Our early morning departure brings us into fog after we exit San Cristobal passage.  For about 1.5 to 2 hours we run in fog on Radar with visibility ranging from 1.5 to less than 1/4 mile visibility.  Very few targets encountered except for a few fishing boats. 
The fog totally burned off about 3 miles before entering Karheen Narrows and entering the 1.5 miles of rock piles crossing Tuxekan Bay  and heading up Tuxekan  Passage on into  Sarker Cove for the night.  This beautiful cove was a wonderful place to stay. 

Luxury class El Capitan fishing lodge sits midway in and is a beautiful spot. 
Fish are literally swarming in the bay jumping everywhere.  Huge schools are congregating at the mouth of the river for spawning.  There has been no rain anywhere near here for weeks so the spawning streams every where are almost running dry giving no room for fish movement. As we take a dingy and kayak run up to the river entrance fish are jumping so close to us that they almost splash us. We can see them in swarms everywhere but they won’t hit our lures.
As we return to Ginny C we realize the water is quite warm.  It reads s 73.8 on my fishfinder. This is totally unbelievable!!---- Warmer than Desolation Sound’s Prideaux Haven Cove.  Needles to say, Dave D and I took a swim and bathed.  Also the water here is brackish with a big fresh water layer on top of the salt water.  As soon as we dive in we discover that the 73+ water is a layer only about three feet down---feet freezing cold but toasty warm on the surface layer.  But after lathering up we did not even need a fresh water rinse because this warm top layer was almost totally freshwater 

Our Whale citing for the day has been four , one as we left Craig and three after we came through Tuxekan Narrows.
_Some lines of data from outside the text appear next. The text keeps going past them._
First-principles data

Calculations on an indium-site vacancy next to aluminum substituting for zinc (V_In–Al_Zn) in indium gallium zinc oxide (InGaZnO4) [P2/m, #10] (Ga and Zn ordered in rows, charge -2, on the In site with 6 O at 2.15 to 2.21 Å, atom: O with 1 Al at 1.75 Å and 2 In at 2.11 Å, 1.7 Å from the defect) with PBEsol ΔSCF on r2SCAN geometries (remark: such values missed their lab check) yield an O 1s binding energy shift with respect to the corresponding site in the pristine bulk of -1.01 eV and an O 1s BE shift referenced to the mean over O sites in the pristine host of -1.24 eV.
Computed values

CCuNS in P6₃mc, Re dopant on a Cu site (Re_Cu), 1 in every 8 substituted by DFT (r2SCAN) -> substitution energy 4.0 eV
WGe₂ (tungsten digermanide) in I4/mmm, Pt dopant on a W site (Pt_W), 1 in every 9 substituted by BLYP (remark: doubtful: it includes the strain energy of another functional's geometry) -> substitution energy 0.3 eV
CHf₂Tl MAX phase, B dopant on a C site (B_C), 1 in every 8 substituted by DFT (r2SCAN) -> substitution energy 1.1 eV
Ba2Au5Ag5 in Pmmm, Ca substituting for Ba (next to 12 Ag and 6 Au), 1 in 4 by SevenNet-0 (machine-learned potential) -> substitution energy 0.2 eV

formula; space group; theory; volume [Å³/atom]
Ba3Ir2O9; P-3m1; HSE06; 14.6
Na5WSbSe2S6; I-4; r²SCAN; 26.1
MgAg7BeIn23As16Se16; P1; r²SCAN; 27.8
RuIrZn6; Fm-3m; r²SCAN; 13.4
Sc2Ti3C2N3; I4/mmm; r²SCAN; 10.5
ScZrTi6N8; Fm-3m; r²SCAN; 10.1
ScIr2Al; Fm-3m; r²SCAN; 14.9
Ti2CuAuSi2; Immm; r²SCAN; 14.9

DFT results

gadolinium ditelluride (100) (P4/nmm), 11.0 Å thick / DFT (r2SCAN) / electron work function 5.18 eV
PET-OMat-S+D3(BJ) (machine-learned potential) gives Al2GaP2As (P3m1) a ΔHf of -0.5 eV atom⁻¹. GGA-PBE predicts that rhombohedral Al1 Ga3 In4 O12 (R3, rhombohedral) has a ΔHf of -1.8 eV atom⁻¹. DFT-LDA gives orthorhombic Cd2 Hg1 S1 Te2 (Imm2, orthorhombic) a ΔHf of -0.3 eV atom⁻¹. r2SCAN+rVV10 gives a sheet of SnGeBi4Te8 (C2/m) (1 layer) (remark: doubtful: it includes the strain energy of another functional's geometry) a ΔHf of -0.2 eV atom⁻¹. DFT-LDA predicts that tetragonal As1 Be1 Li1 (P4/nmm, tetragonal) has a ΔHf of -0.5 eV atom⁻¹. GGA-PBEsol predicts that orthorhombic Ca3 F6 Mg1 O1 (Pmn21, orthorhombic) has a ΔHf of -3.6 eV atom⁻¹. r2SCAN meta-GGA gives monoclinic N1 Nb1 O1 (C2/m, monoclinic) (remark: doubtful: it includes the strain energy of another functional's geometry) a ΔHf of -2.0 eV atom⁻¹. PET-OMat-S (machine-learned potential) gives monoclinic Ge1 Si1 Sn1 (C2/m, monoclinic) a ΔHf of 0.1 eV atom⁻¹.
We ran PET-MAD-S 1.6 (machine-learned potential) on SnAlSr (No. 194) and found that its ΔHf is -0.53 eV per atom.
When the (100) surface of AgCu2AuSn2 (I4mm) (4.2 Å film) is calculated with SevenNet-0 (machine-learned potential), the γ_surf is 0.66 J m⁻².
We ran r2SCAN+D3(BJ) on ZnNa6Ge2(010) (No. 12) (film 10.4 angstroms in thickness) and found that its density of electronic states g(E) within roughly 0.2 eV on either side of the Fermi level is 0.198 states/eV per atom.
When HgMgSeTe (No. 156) is calculated with HSEsol, the theoretical energy gap is 0.62 eV.
When the neutral In vacancy in Ga5In2P7 (No. 44) (28 atoms per supercell, pure elements as reference) is calculated with PBEsol (remark: doubtful), the formation enthalpy is 3.84 eV.
When Sn3HfGe2Si2O16 (No. 1) is calculated with PBEsol (remark: doubtful: the cell and its end members may not have kept one structure), the mixing energy relative to Sn2GeSiO8 and Hf2GeSiO8 in the C2 structure is 10.88 meV/atom.
We ran PBE on the (10-10) surface of InGa2Al3Sb6 (P31m) (13.3 Å film) and found that its γ_surf is 0.42 J m⁻².
When O on the N site (site 5 of 8) in ordered W0.375Mo0.625N (No. 156) (12.5% O doping) is calculated with AM05, the density of electronic states g(E) within roughly 0.4 eV on either side of the Fermi level is 0.475 states/eV per atom.
We ran PBE on Al on the Ga site (next to 4 P) in Ga3P2As (No. 156) (1/12 substitution) (remark: doubtful) and found that its ΔE_sub is -0.43 eV.
When the (100) surface of Hf3CN2 (C2/m) (4.9 Å film) is calculated with PBE, the density of electronic states g(E) within roughly 0.2 eV on either side of the Fermi level is 0.629 states/eV per atom.
When D019 Co3Mo is calculated with r2SCAN+rVV10, the magnetization M is 0.46 Bohr magnetons per atom.
When MnP-type nickel germanide(001) (film 8.6 angstroms in thickness) is calculated with optB88-vdW (remark: doubtful: it includes the strain energy of another functional's geometry), the γ_surf is 1.51 J m⁻².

- wolframite-type ScTaO4 (P2/c): r²SCANh total magnetic moment per atom 0.00 μB/atom
- BaV3O8 (P21/m): r²SCAN+U+rVV10 total magnetic moment per atom 0.00 μB/atom
- NaCaBN2 (I-4m2): r²SCAN total magnetic moment per atom 0.00 μB/atom
- La2WO6 (I-42m): PBE0 total magnetic moment per atom 0.00 μB/atom
- MgAl2GeN4 (I-42m): HSE total magnetic moment per atom 0.00 μB/atom
- cubic antiperovskite Ca3GeO: r²SCAN total magnetic moment per atom 0.00 μB/atom
- KLi2YI6 (R3): r²SCAN+rVV10 total magnetic moment per atom 0.00 μB/atom
- SiNCl (Pca21): r²SCAN total magnetic moment per atom 0.00 μB/atom
- CoBe3 (I4/mmm): r²SCAN total magnetic moment per atom 0.25 μB/atom
- Ca3AlAs3 (Pnma): r²SCAN total magnetic moment per atom 0.00 μB/atom
- BaAg2S2 (P-3m1): r²SCAN+rVV10 total magnetic moment per atom 0.00 μB/atom
- vivianite-type Ni3(PO4)2·8H2O: r²SCAN+U+rVV10 total magnetic moment per atom 0.00 μB/atom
{"formula": "RbNiIO6", "sg": "P312", "case": "temperature: 300, grain: 50", "xc": "Boltzmann equation in PET-MAD, on a structure that the potential relaxed and DFT didn't", "κl,avg (grain size 50 nm, 300 K, MLIP-BTE) [W m-1 K-1]": 5.13}
{"formula": "VBO3", "sg": "R-3c", "case": "temperature: 300, grain: 50", "xc": "Boltzmann equation in PET-OMat, on a structure that the potential relaxed and DFT didn't", "κl,avg (grain size 50 nm, 300 K, MLIP-BTE) [W m-1 K-1]": 16.47}
{"formula": "Ba2O6Os", "sg": "P-3m1", "case": "temperature: 300, grain: 50", "xc": "Boltzmann equation in PET-MAD, on a structure that the potential relaxed and DFT didn't", "κl,avg (grain size 50 nm, 300 K, MLIP-BTE) [W m-1 K-1]": 2.81}
{"formula": "AsIn3S3", "sg": "Cm", "case": "temperature: 300, grain: 50", "xc": "Boltzmann equation in PET-MAD, on a structure that the potential relaxed and DFT didn't", "κl,avg (grain size 50 nm, 300 K, MLIP-BTE) [W m-1 K-1]": 2.06}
Simulation summary

orthorhombic PSF3 in Pmn21 by rVV10 → conduction-band effective mass 0.61 mₑ
tetragonal HfK2BrI5 in I4mm by PBEsol (remark: doubtful) → conduction-band effective mass 0.85 mₑ
monoclinic Ag4SrBa3Te6 in Cm by r2SCAN (remark: doubtful) → conduction-band effective mass 0.43 mₑ
rhombohedral Ge3H12GaN in R3m by r2SCAN+D3(BJ) (remark: doubtful) → conduction-band effective mass 1.35 mₑ
rhombohedral TiBi2CaO6 in R3 by MS1 (remark: doubtful) → conduction-band effective mass 1.58 mₑ
triclinic NbTaSc2O8 in P-1 by r2SCAN → conduction-band effective mass 0.73 mₑ
rhombohedral BaLi2Na2P2 in R-3m by PBEsol → conduction-band effective mass 0.37 mₑ
monoclinic NaKH4N2 in Pm by PBEsol+D3(BJ) → conduction-band effective mass 0.43 mₑ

August 2, and August 3, 2013 El Capitan Passage and El Capitan Caves

Friday, August 2, 2013                                                                                                                                                                                                                                                                                                                                                                                                                                                                                                                                                                                                                                                                                                                                                                                                                                                                                                                                                                                                                                                                                                                                                                                                                                                                       
It is a  short 12,8 km run north and then west into beautiful EL Capitan Passage.  We leave at 7:45 and arrive at the USFS cove and dock about 9:45 am.  It is another clear day.  We thought we would be anchoring off the dock and taking the tender in, but as we approach a young USFS employee on the dock tells us there is over 20 feet at the dock and we are welcome to tie up.  Ginny makes a great pancake brunch for us and Dan who it turns out will be our guide for our noon tour of El Capitan Cave.  I do Rocky Pass Chart work until noon and we meet Dan and Nichol, our guides  for the tour at Noon.  This huge cave requires us to go up 370 steps to reach its entrance. It is up and up through beautiful second growth and virgin forest.
Our tour lasts 2 hours and we go 600 feet into the cave during the tour.  The temp inside is 40 so we bundle up.  Our route is horizontal for the most part.  The cave has several miles and several levels of passages.  When we return to the boat, the wind is cool and brisk so upon request we are allowed to stay on the dock overnight.  We had planned to head off another three km down EC passage to ‘Dry Pass Anchorage’ for the night.
The rest of the afternoon is spent relaxing and reading, gunkholing on the beach, and pulling and organizing charts for the next several days.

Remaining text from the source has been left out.